Bora and podina

Bora and podina

By
From
The Curry Guy
Makes
Enough for 4 as a snack

You won’t find bora and podina on many curry-house menus but I think they’re missing a trick. This is Bangladeshi snack food and an excellent alternative to papadams. It does take a little longer to make but it’s worth every extra minute.

This recipe was emailed to me by Eshan ‘Mo’ Miah. Mo and I have never met face to face but I feel like we’re great friends. Back in the early days of my blog, Mo started sending me his family recipes as well as recipes from his family’s restaurant, Table Talk, which is local to me. At the time, Mo was living and working near London but he arranged for me to visit the Table Talk kitchen to learn from his father, Manik Miah. I picked up so many tips and recipes that day.

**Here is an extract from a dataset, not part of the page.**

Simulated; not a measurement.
{"formula": "PdF3", "space_group": "Pnma", "property": "plasma frequency and Fermi velocity", "method": {"name": "r²SCAN", "program": "The DFT code and BoltzTraP2 26.3.1", "known_error": "In our tests on 28 metals, its plasma frequencies missed the measured ones by 13% in the median and were mostly too high, most of all in the magnets Fe and FeSn, at 1.7 and 2.6 times the measured."}, "notes": ["These are the figures of the magnetic order that is given, and can change much with that order.", "The remaining notes are on the crystal's structure and ground state.", "Without a U, r²SCAN can turn an insulating oxide or halide with moments into a metal.", "r²SCAN can give a metal moments that are too large, or that the real one lacks, and can choose the wrong order."], "caution": "Some of these results are doubtful; see the notes after them.", "structure": {"cell": {"a": 5.515, "b": 7.572, "c": 5.12}, "sites": [["Pd", "4a", 0, 0, 0], ["F", "4c", 0.0359, 0.25, 0.1318], ["F", "8d", 0.1868, 0.0642, 0.6763]], "relaxed_in": "r²SCAN", "starting_structure": "a calculated one from the Alexandria database"}, "values": {"plasma_frequency_eV": null, "rms_fermi_velocity_1e5_m_per_s": null, "resistivity_times_mean_free_path_1e-16_ohm_m2": null, "spin_polarisation_of_current_percent": null}, "ground_state": {"method": "r²SCAN", "program": "dft", "energy_above_hull_meV_per_atom": 27, "magnetic_order": "ferromagnetic"}, "notes_on_the_results": {"notes": ["The sums over the Fermi surface are at 300 K, without spin–orbit coupling. The plasma frequency is Drude's, unscreened. All electrons are taken to have one mean free path λ, which isn't calculated. Correlations that make electrons heavier are left out. The figures below failed a check, so they are only a guide, and aren't given as values.", "The plasma frequency is 2.56 eV along a, 2.50 along c and 2.46 along b, with a root mean square of 2.50. The root-mean-square velocity is 4.71 × 10⁵ m/s.", "The resistivity times λ is 38.1 × 10⁻¹⁶ Ω m² along a, 40.1 along c and 40.2 along b, with a harmonic mean of 39.5.", "The mean plasma frequency is 2.50 eV for the majority spin and 0.00 eV for the minority spin, which add in squares. In these sums the two spins have 0.14 and 0.00 states per eV and atom. With one relaxation time, the current's spin polarisation is 100%, in favour of the majority spin.", "These figures aren't quite converged: between the two densest k-meshes that were used, the lowest, the middle and the highest plasma frequency differ by 0.10, 0.07 and 0.11 eV, and their root mean square by 4%.", "These figures fail our check of the slopes at some points, where the interpolated ones are about 10% too shallow.", "The remaining notes are on the crystal's structure and ground state.", "The crystal lies 27 meV per atom above another structure of this formula, one from our own calculations in space group R-3.", "Another structure of this formula, one from the Materials Project in space group R-3c, lies 8 meV per atom below the crystal."]}, "run_times": {"this_property": ["r²SCAN single point with band energies, 62 runs (16 atoms, 400 k-points, spin-polarised): from 21 s (bands at 320 k-points) to 54 s (bands at 534 k-points) on 16 vCPUs, summing to 40 min.", "BoltzTraP2, band interpolation and Boltzmann transport, 5 runs (16 atoms, 11 bands): from 6 s (72 irreducible k-points) to 69 s (2,808 irreducible k-points) on 4 vCPUs (AMD EPYC), summing to 1.8 min.", "BoltzTraP2, band interpolation and Boltzmann transport, 2 runs (16 atoms, 11 bands): 3.0 min (7,650 irreducible k-points) and 19 min (16,038 irreducible k-points) on 32 vCPUs (Intel Xeon).", "Together these used 22 vCPU-hours."]}}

Mo has been a great source for recipes, a few of which you’ll find in this book. He recently opened a new restaurant in Newquay called Zaman’s. If it is anywhere near as good as Table Talk, he’s on to a winner!

For the bora

Ingredients

Quantity Ingredient
100g masoor dhal (orange lentils)
1/2 onion, finely chopped
1 teaspoon salt
1/2 teaspoon ground turmeric
380g rice flour
rapeseed oil, for deep-frying

For the podina

Quantity Ingredient
1/2 bunch fresh mint
1/2 bunch fresh coriander
10-15 fresh green chillies, to taste
420g plain yoghurt
salt

Method

  1. For the podina, put the mint, coriander, chillies and 2 tbsp water in a blender and blitz to a paste. Add this to the yoghurt in a bowl and mix until smooth, adding salt to taste. Refrigerate until really cold.
  2. For the bora, wash the lentils and soak them in cold water for 30 minutes. Drain and transfer to a saucepan. Add 550ml fresh water, the onion, salt and turmeric. Cook over a medium heat until the lentils are soft and the water is almost all gone.
  3. Tip the lentils into a bowl and stir in the rice flour. Mix thoroughly with your hands until you have a smooth dough (mixing everything while still warm makes it easier).
  4. On a flat surface, roll out the dough to a 2–3mm thickness (separate the dough into smaller balls to make this easier if you like). Cut out bite-sized pieces of the dough, either in long triangles or use cookie cutters to make different shapes.
  5. Heat at least 10cm (4 in) of rapeseed oil in a heavy-based pan for deep frying. When a piece of dough sizzles immediately when dropped into the oil, about 170°C, you’re ready to cook. Fry in batches, transfer to a plate lined with kitchen paper and keep warm while you deep-fry the rest. Season with a little more salt to taste if you like. They are ideally served piping hot with the fridge-cold podina.